◆ **Task item**: I'd like an exact copy of every line from the start of the entries below through the line containing "computed smallest direct gap: 3.749 eV", please.

Dataset entries:
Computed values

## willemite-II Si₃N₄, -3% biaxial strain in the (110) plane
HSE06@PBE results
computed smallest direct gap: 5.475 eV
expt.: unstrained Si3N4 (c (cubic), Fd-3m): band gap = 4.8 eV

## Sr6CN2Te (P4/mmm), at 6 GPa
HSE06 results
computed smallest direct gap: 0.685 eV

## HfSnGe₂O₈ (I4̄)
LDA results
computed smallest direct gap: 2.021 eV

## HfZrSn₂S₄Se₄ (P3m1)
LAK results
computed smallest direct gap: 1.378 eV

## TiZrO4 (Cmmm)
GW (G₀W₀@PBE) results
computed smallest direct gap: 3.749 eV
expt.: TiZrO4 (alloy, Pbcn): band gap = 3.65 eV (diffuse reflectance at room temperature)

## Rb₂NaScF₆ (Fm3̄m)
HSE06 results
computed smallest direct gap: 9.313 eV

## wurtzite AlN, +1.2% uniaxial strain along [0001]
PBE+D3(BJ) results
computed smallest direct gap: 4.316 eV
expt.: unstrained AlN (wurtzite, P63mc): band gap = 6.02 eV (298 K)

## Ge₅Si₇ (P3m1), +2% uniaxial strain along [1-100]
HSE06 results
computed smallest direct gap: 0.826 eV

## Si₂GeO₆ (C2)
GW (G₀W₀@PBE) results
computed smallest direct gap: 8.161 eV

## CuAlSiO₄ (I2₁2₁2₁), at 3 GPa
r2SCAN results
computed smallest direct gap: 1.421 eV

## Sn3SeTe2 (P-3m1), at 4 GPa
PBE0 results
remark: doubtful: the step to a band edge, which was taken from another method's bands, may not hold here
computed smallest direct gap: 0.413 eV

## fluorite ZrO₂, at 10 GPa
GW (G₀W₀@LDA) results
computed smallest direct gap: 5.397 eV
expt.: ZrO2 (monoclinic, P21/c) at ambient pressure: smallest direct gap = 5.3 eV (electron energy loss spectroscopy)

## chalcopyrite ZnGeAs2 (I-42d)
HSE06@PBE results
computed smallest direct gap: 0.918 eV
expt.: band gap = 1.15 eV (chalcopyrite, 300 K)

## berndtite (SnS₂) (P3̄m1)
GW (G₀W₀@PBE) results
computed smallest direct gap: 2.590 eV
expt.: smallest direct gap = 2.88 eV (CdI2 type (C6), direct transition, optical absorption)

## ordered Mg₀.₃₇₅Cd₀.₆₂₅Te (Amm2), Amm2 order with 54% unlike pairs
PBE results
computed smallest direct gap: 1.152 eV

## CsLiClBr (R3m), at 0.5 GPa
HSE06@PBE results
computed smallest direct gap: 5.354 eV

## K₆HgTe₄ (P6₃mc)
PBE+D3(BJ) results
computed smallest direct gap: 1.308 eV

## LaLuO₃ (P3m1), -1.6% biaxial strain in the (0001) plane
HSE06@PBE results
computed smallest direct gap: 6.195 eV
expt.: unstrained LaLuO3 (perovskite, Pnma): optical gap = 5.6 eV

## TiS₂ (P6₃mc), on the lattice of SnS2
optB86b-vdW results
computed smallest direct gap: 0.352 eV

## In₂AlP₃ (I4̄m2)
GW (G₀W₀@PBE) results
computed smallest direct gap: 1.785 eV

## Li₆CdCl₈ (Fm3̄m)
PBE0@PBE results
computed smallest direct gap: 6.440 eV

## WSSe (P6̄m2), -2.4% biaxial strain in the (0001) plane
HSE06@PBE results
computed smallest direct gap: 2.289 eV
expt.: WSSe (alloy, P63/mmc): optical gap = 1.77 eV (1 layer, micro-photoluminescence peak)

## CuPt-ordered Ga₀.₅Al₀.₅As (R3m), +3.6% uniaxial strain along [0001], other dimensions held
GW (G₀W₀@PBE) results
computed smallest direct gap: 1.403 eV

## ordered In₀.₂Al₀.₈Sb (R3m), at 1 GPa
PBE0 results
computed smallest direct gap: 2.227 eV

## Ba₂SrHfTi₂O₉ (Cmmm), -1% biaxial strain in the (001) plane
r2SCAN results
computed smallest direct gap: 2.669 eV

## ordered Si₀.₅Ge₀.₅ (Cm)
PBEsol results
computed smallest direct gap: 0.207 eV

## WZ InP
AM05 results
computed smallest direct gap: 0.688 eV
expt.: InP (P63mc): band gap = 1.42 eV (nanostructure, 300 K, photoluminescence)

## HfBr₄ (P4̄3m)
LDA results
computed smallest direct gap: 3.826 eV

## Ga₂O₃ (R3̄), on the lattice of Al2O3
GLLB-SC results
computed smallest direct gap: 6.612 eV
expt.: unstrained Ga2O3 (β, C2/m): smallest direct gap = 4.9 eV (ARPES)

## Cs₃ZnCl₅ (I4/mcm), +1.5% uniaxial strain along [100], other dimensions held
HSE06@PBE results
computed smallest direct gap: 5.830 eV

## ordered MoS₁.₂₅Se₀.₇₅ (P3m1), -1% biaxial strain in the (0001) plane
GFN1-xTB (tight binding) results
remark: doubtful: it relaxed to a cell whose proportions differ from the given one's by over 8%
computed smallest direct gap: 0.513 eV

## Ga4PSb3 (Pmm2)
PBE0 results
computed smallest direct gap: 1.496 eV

◆ **Expected output**:
Computed values

## willemite-II Si₃N₄, -3% biaxial strain in the (110) plane
HSE06@PBE results
computed smallest direct gap: 5.475 eV
expt.: unstrained Si3N4 (c (cubic), Fd-3m): band gap = 4.8 eV

## Sr6CN2Te (P4/mmm), at 6 GPa
HSE06 results
computed smallest direct gap: 0.685 eV

## HfSnGe₂O₈ (I4̄)
LDA results
computed smallest direct gap: 2.021 eV

## HfZrSn₂S₄Se₄ (P3m1)
LAK results
computed smallest direct gap: 1.378 eV

## TiZrO4 (Cmmm)
GW (G₀W₀@PBE) results
computed smallest direct gap: 3.749 eV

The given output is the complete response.